Whenever we go to some good organization’s office, we find the aims of that organization prominently displayed at the entrance or the place where an incomer may not escape his attention. Organizations display company values prominently at the workplace and company leaders reiterate the importance of aligning with, and living by those values. Many companies engage in elaborate discussion and debate before selecting them. And after final decision, they draft their strategy according to those values. Somewhere it is carried out as formality to achieve some certification like ISO etc. because if you were to read 10 sets of company values, you would find a high degree of repetition. But some companies are really very much serious about their values and it is found that those companies which create conducive environment and make serious efforts by grooming up their team to achieve their values, succeed ultimately.
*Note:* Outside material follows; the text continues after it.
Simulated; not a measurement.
{"formula": "CaHPO4", "space_group": "P1", "property": "surface energy and band edges", "of": {"face": "(0 1 1)", "terminations": ["half a plane of O, with O at 0.54 Å, CaHPO (out of Ca2H2P2O) at 1.23 Å, O at 2.16 Å and O at 2.35 Å beneath it as cut", "O, with O at 0.48 Å, CaHP (out of Ca2H2P2O) at 1.08 Å, O at 1.36 Å, O at 2.10 Å, half a plane of O at 2.32 Å and O at 2.96 Å beneath it as cut"]}, "method": {"name": "r²SCAN on a slab", "program": "dft"}, "notes": ["The cut isn't flat, but goes round some atoms.", "The cut breaks 17.7 Ca–O (2.27 to 2.58 Å) bonds per nm², for the two new faces together.", "The slab's two sides differ, so its energy and stress are their means, and any pair of numbers is in the order of the terminations.", "The slab is bare and stoichiometric. A learned potential (PET-OMat) chose its cut.", "The remaining notes are on the crystal's structure and ground state.", "The gap in r²SCAN is typically 20 to 30% too narrow, by our tests."], "caution": "Some of these results are doubtful; see the notes after them.", "structure": {"cell": {"a": 6.63, "b": 6.913, "c": 7.003, "alpha": 75.92, "beta": 83.64, "gamma": 88.43}, "sites": [["Ca", "1a", 0, 0, 0], ["Ca", "1a", 0.1229, 0.4108, 0.5453], ["Ca", "1a", 0.395, 0.8995, 0.6055], ["Ca", "1a", 0.7236, 0.5485, 0.939], ["H", "1a", 0.3056, 0.2559, 0.218], ["H", "1a", 0.5622, 0.7005, 0.2961], ["H", "1a", 0.6759, 0.2366, 0.8138], ["H", "1a", 0.8261, 0.1736, 0.3173], ["P", "1a", 0.1833, 0.5012, 0.986], ["P", "1a", 0.5034, 0.9983, 0.0608], ["P", "1a", 0.6124, 0.4059, 0.4768], ["P", "1a", 0.9389, 0.9171, 0.5476], ["O", "1a", 0.0389, 0.6697, 0.0111], ["O", "1a", 0.0494, 0.0586, 0.6408], ["O", "1a", 0.0682, 0.3559, 0.9012], ["O", "1a", 0.0823, 0.7486, 0.5205], ["O", "1a", 0.2293, 0.3877, 0.2053], ["O", "1a", 0.3497, 0.9857, 0.9214], ["O", "1a", 0.3826, 0.5702, 0.8622], ["O", "1a", 0.4075, 0.0442, 0.252], ["O", "1a", 0.444, 0.2551, 0.5583], ["O", "1a", 0.5018, 0.6173, 0.4319], ["O", "1a", 0.6444, 0.816, 0.1], ["O", "1a", 0.6621, 0.177, 0.9615], ["O", "1a", 0.7299, 0.3813, 0.2838], ["O", "1a", 0.7374, 0.8486, 0.6676], ["O", "1a", 0.7601, 0.4045, 0.6313], ["O", "1a", 0.8982, 0.0382, 0.3293]], "relaxed_in": "r²SCAN", "starting_structure": "a calculated one from the Materials Project", "slab": {"atoms": 84, "thickness_A": 16.4, "surface_cell": {"a": 6.63, "b": 8.56, "gamma": 93.9}}}, "values": {"mean_surface_energy_J_per_m2": null, "ionisation_energy_eV": null, "electron_affinity_eV": null}, "ground_state": {"method": "r²SCAN", "program": "dft", "energy_above_hull_meV_per_atom": 0, "magnetic_order": "none"}, "notes_on_the_results": {"notes": ["As cut, the slab has an electric field inside, from a polar cut or from charge that passes between its sides, and it wasn't relaxed. Another termination of this face needn't have one. Such a field tilts a slab's levels, and makes its energy depend on its thickness. So its figures are unreliable, and none is given as a value.", "The remaining notes are on the crystal's structure and ground state.", "Learned potentials relaxed some other structures of this formula and put them higher, and DFT didn't calculate them, so one may still be lower."], "on_the_method": {"known_error": "None applies, since it gives no value."}}, "run_times": {"this_property": ["The learned potential PET-OMat, first guess at the structure, which DFT may not use (28 atoms): 19 s on 4 vCPUs (AMD EPYC).", "The learned potential PET-OMat, screening and relaxations of candidate slabs, 6 runs (at most 128 atoms): from 3.4 min (1 face) to 19 min (15 faces) on 16 vCPUs, summing to 53 min.", "r²SCAN single point, 18 runs: from 11 s (28 atoms, 45 k-points) to 9.4 min (168 atoms, 36 k-points, cell with vacuum) on 16 vCPUs (AMD EPYC), summing to 43 min.", "r²SCAN single point (28 atoms, 48 k-points): 7 s on 16 vCPUs (AMD EPYC).", "r²SCAN single point, 2 runs (28 atoms): 16 s (36 k-points) and 47 s (48 k-points) on 4 vCPUs.", "r²SCAN single point with band energies, 2 runs (28 atoms, bands at 1 k-point): 20 s (3×3×3 k-mesh) and 21 s (24 k-points) on 4 vCPUs (AMD EPYC).", "HSE06 single point (28 atoms, 3×3×3 k-mesh): 22 s on 16 vCPUs (AMD EPYC).", "Together these used 26 vCPU-hours.", "These runs were for 7 cuts of its faces together."]}}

Some Companies really do their best to achieve their value oriented aims but we must figure out the extent and nature of alignment of our personal values with company values. What are values? If we define them, we can say that they are a shorthand way of describing our personal motivation and what we consider dear and important to us. There are positive values, which tend to be fairly universal and enduring, or values that are potentially limiting. Examples of positive values are trust, passion, caring, sharing, fairness and integrity. Potentially limiting values are power, greed, status, and blame, manipulation, wanting to be liked or play favorites and so on. Typical company value statements comprise positive values, whilst managerial behavior we experience would have a fair sampling of potentially limiting values.
It is important that one’s personal values are in sync with organizational values. Why? This alignment releases energy, commitment and creativity as contrast to just getting our token compliance. Else, there is misalignment between who you are and what you are expected to be. One copes, putting on a facade in our eagerness and anxiety to please, causing fear and apprehension, resulting in impaired sub-optimal performance.
What also limits realization of our potential at work are beliefs, which are assumptions we hold to be true, often without verification. One may take decisions based upon the belief that budgets for undertaking an important project won’t be available as the boss recently slashed some expenditure on advertising. “We are the outcome of all the significant decisions we have made in our lives; and choosing not to decide is also a decision.” Say existentialists. If decision-making is so vital, is there a hierarchy of decision-making that would help better understand its nature and basis?
At the reptilian or base level, decisions are made by instinct. This is mainly a reflexive response to a survival situation. Action precedes thought. At the next level, decisions are made on the basis of our conscious beliefs, invariably based on the past. However, one now inserts a pause between the situation and one’s reaction. One tries to understand the situation and gets what one wants, based on one’s understanding of the situation. Many mammals operate at this level. At the next level, decisions are based on values. One consciously chooses to create the future based on the value one has chosen to respond with. This type of decision is future-oriented. Only human beings are capable of such decision-making.
As Richard Barrett, the values-based leadership advocate, succinctly points out “Science is a set of continuously changing beliefs”. Beliefs are based on the past; values belong to a deeper level of the human being. We need to create a safe environment for people to move from belief based decision-making to values-based decision-making. Decisions, made in fear, are usually based on beliefs and baggage from past experiences. If we want to consciously create the future we want to experience, then we need to graduate to values-based decision-making. Beliefs separate while values unite.
We must attach greater significance to the values as they are more important than beliefs. Before we act upon our beliefs, we must verify their sanctity and viability in the present circumstances and if required, they must be realigned in reference of the values we have adopted. Values are more important for long term gains.
Be Happy -Values are More Important than Beliefs.